Thomas Bradley / Campus editor

The Oval gets crowded this time of year, but bright yellow shirts and a familiar logo make it easy to spot Undergraduate Student Government presidential candidate Travis Skaggs, a second-year in economics, and his running mate, Danielle Meyer, a third-year in political science.

Skaggs and Meyer said what sets them apart from the other candidates is their focus on getting one-on-one time with students and advocating for their specific needs.

“We had face time with students and that’s why our logo is ‘The New Face,'” Skaggs said.

The recognizable North Face logo ties together their ideology and gives students something by which to remember them. Skaggs said face time with students from different backgrounds and social circles was important to how they built their platform.

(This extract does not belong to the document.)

We ran B1WC on hexagonal lanthanum fluorosulfide (#194) and found that its calculated energy gap is 2.92 eV. Experimentally, LaSF (P4/nmm) has a band gap of 2.8 eV (optical absorption edge). When Hf2SnPtSe8 (P2/m) is calculated with vdW-DF, the atomic volume is 27.3 Å³ per atom. We ran HSE06 hybrid DFT on NaGeO6I (P312) (-3% biaxial strain in the (0001) plane) and found that its min. optical phonon freq. at Γ (imag. as negative) is 152.2 cm-1. We ran OFR2 on cubic RaTiO3 (#221) and found that its atomic volume is 13.1 Å³ per atom. We ran r²SCAN+D3(BJ)-ATM on orthorhombic CsHg2GaSe4 (#23) and found that its atomic volume is 32.0 Å³ per atom. We ran GGA-PBEsol on MgBePb2As4 (I-4) and found that its formation energy per atom is -0.03 eV/atom. When tetragonal HfSn3O8 (#121) is calculated with BEEF-vdW (remark: doubtful: the cell and its end members may not have kept one structure), the mixing enthalpy with respect to P42/nmc HfO2 and P42/nmc SnO2 is -8.745 meV atom⁻¹. We ran HSE06 hybrid DFT on tetragonal ScPdCuGe2 (#119) (remark: without LO-TO splitting) and found that its maximum zone-center phonon frequency (no LO-TO splitting) is 305 cm-1. We ran r2SCAN meta-GGA on tetragonal Na2GeMoN4 (#82) and found that its direction-averaged hole mass mh (harmonic mean) is 1.968 m₀. We ran HSE12s on monoclinic MgPb2I6 (#12) (uniaxial [010] strain of -3%) and found that its calculated energy gap is 3.06 eV. We ran MACE-MPA-0 (machine-learned potential) on monoclinic BaCa3Ag4Sn4 (#5) and found that its GH is 21.20 GPa, its Young's modulus (Voigt–Reuss–Hill average) is 53.69 GPa, its highest Gamma-point phonon wavenumber of the calculated cell is 143.9 cm-1, its mixing enthalpy with respect to Imm2 BaAgSn and Imm2 CaAgSn is 14.28 meV atom⁻¹, its isotropic Poisson ratio (VRH) is 0.266 and its longitudinal wave speed cL in a polycrystal is 3.322 km s⁻¹. When tetragonal Mg3Ti4Al (#123) is calculated with GGA-PBEsol, the elastic stiffness constant C33 is 90.20 GPa, the elastic stiffness constant C44 is 82.77 GPa and the isotropic Poisson ratio (VRH) is 0.327. When monoclinic Mg3Te2S (#9) (external pressure of 0.5 GPa) is calculated with r2SCAN meta-GGA, the maximum distance from Te to its first-shell neighbors is 2.798 angstrom and the relative volume change is -1.115 %. When hexagonal HfTiSi (#189) is calculated with GAM, the atomic volume is 16.3 Å³ per atom. We ran r2SCAN meta-GGA on rhombohedral double perovskite Ba2BiSbO6 (external pressure of 2 GPa) and found that its atomic volume is 15.5 Å³ per atom. In the lab, Ba2BiSbO6 (R-3) at ambient pressure shows a volume of 15.66 Å³/atom (diffraction). When tetragonal LaAg2Al2 (#139) is calculated with HSE06 hybrid DFT, the mean density of states in a window of roughly ±0.2 eV centred on EF is 0.447 states/eV per atom. We ran M11-L on cubic Cs2PdH6 (#225) and found that its me* is 0.88 m₀. When hexagonal SrHSCl (#186) is calculated with DD-r²SCANH, the calculated energy gap is 6.94 eV. When 1T-hafnium diselenide (+5.4% shear deformation between [1-100] and [11-20]) is calculated with vdW-DF3-opt1, the E_strain is 10.82 meV atom⁻¹ and the shear component of the stress tensor is 2.598 GPa. When tetragonal CaPd2Zn2 (#139) is calculated with HSE06 hybrid DFT, the min. optical phonon freq. at Γ (imag. as negative) is 75.58 cm-1. When trigonal CaMg2P2O8 (#147) is calculated with RS-DDH, the calculated direct gap Eg,dir is 9.043 eV. We ran HSE06 hybrid DFT on rhombohedral PtCu3 (#166) and found that its formation energy per atom is -0.11 eV/atom. In the lab, PtCu3 (Pm-3m) shows a formation enthalpy of -43.2 kJ/mol. When CaAg2Ge (R-3m) is calculated with LDA+SOC, the mean density of states in a window of roughly ±0.2 eV centred on EF is 0.288 states/eV per atom and the average Fermi velocity is 7.018 10⁵ m/s. We ran r2SCAN meta-GGA on rhombohedral YCrF6 (#148) and found that its atomic volume is 16.9 Å³ per atom. We ran PET-OMAD-S (machine-learned potential) on hexagonal Ti4GaSn (#187) and found that its atomic volume is 16.7 Å³ per atom. We ran TPSS on zircon-type lanthanum vanadate (external pressure of 3 GPa) and found that its calculated energy gap is 3.04 eV. In experiments on LaVO4 (monoclinic monazite, P21/c) at ambient pressure, the band gap is 3.4 eV (powder, 300 K, diffuse reflectance). When Heusler MnFe2Si (uniaxial [001] strain of -0.75%) is calculated with r²SCAN+SOC, the magnetization M is 0.75 μ_B/atom. Experimentally, unstrained MnFe2Si (Fm-3m) has a saturation moment per atom of 0.575 μB (saturation magnetization). When tetragonal VIrGa (#107) is calculated with r2SCAN meta-GGA, the density ρ is 12.59 g cm⁻³, the average distance from each atom to its closest neighbor is 2.619 angstrom, the a-axis lattice constant is 2.827 angstrom, the lattice parameter c is 10.33 angstrom and the avg. NN distance at the Ir site (14 neighbors) is 2.803 angstrom. We ran optB88-vdW on L12 NbRu3 (#221) (under biaxial strain of -2.4% in the (111) plane) and found that its mean density of states in a window of roughly ±0.2 eV centred on EF is 1.099 states/eV per atom, its average Fermi velocity is 4.872 10⁵ m/s, its E_strain is 32.91 meV atom⁻¹ and its half-trace of the in-plane stress tensor (compression negative) is -15.37 GPa. We ran GGA-PBEsol on monoclinic Ni4ZnSb (#12) and found that its min. optical phonon freq. at Γ (imag. as negative) is 58.85 cm-1. We ran SevenNet-l3i5 (machine-learned potential) on HfNiPtPd (Pmmm) and found that its bulk modulus K is 189 GPa. When rhombohedral Sc4S (#166) is calculated with HSE06 hybrid DFT, the min. optical phonon freq. at Γ (imag. as negative) is 85.35 cm-1.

“We did a very organic approach,” Skaggs said. “We went to everyone and said, ‘What do you want to see out of USG? What do you want to see ultimately out of the university?’ And the result is our platform.”

The team said communication, especially on a face-to-face level, is what’s been lacking from USG in the past.

“We really wanted to see a change within USG,” Meyer said. “USG is a great organization, but the flow of communication isn’t right. Students aren’t really seeing all the good that USG is doing. People don’t feel like voting in USG elections because they think it’s a pointless election.”

Skaggs said problems they hear most consistently from students are about academic issues dealing with the semester switch, advisers and new credit hour rules, concerns that Skaggs and Meyer have devoted a large part of their platform to addressing.

“Our plan isn’t to make a new forum or panel or committee for that issue,” Skaggs said. “We aren’t trying to propose more bureaucracy and more voices to complicate the issue. Our job at USG is not to say, ‘Let’s create something new,’ it’s to advocate.”

Skaggs said he’s particularly passionate about their wellness platform which encompasses health, sustainability and safety.

“Safety has been an area of interest to me, and we realized that people have been wondering why we don’t get timely police reports,” Skaggs said. “The only ones reported directly to students are those within our campus or close enough to pose a threat to our safety.”

Meyer said she’s been working hard to support students who live off campus. One of the biggest issues is the housing hunt that most off-campus dwellers have experienced.

“Landlords are all on different schedules for leases and renewal deadlines,” Meyer said. “I would really like all the landlords to be on the same schedule. It would make students’ lives easier and we don’t need to have that extra stressor.”

Skaggs and Meyer said ultimately, their biggest concern is advocating for students.

“We want to make sure that right from the get-go we’re held accountable,” Meyer said. “USG tends to come every year in the spring and ask you to vote for them, and then you don’t hear from them for another year. Our main promise is that we’re going to listen to students.”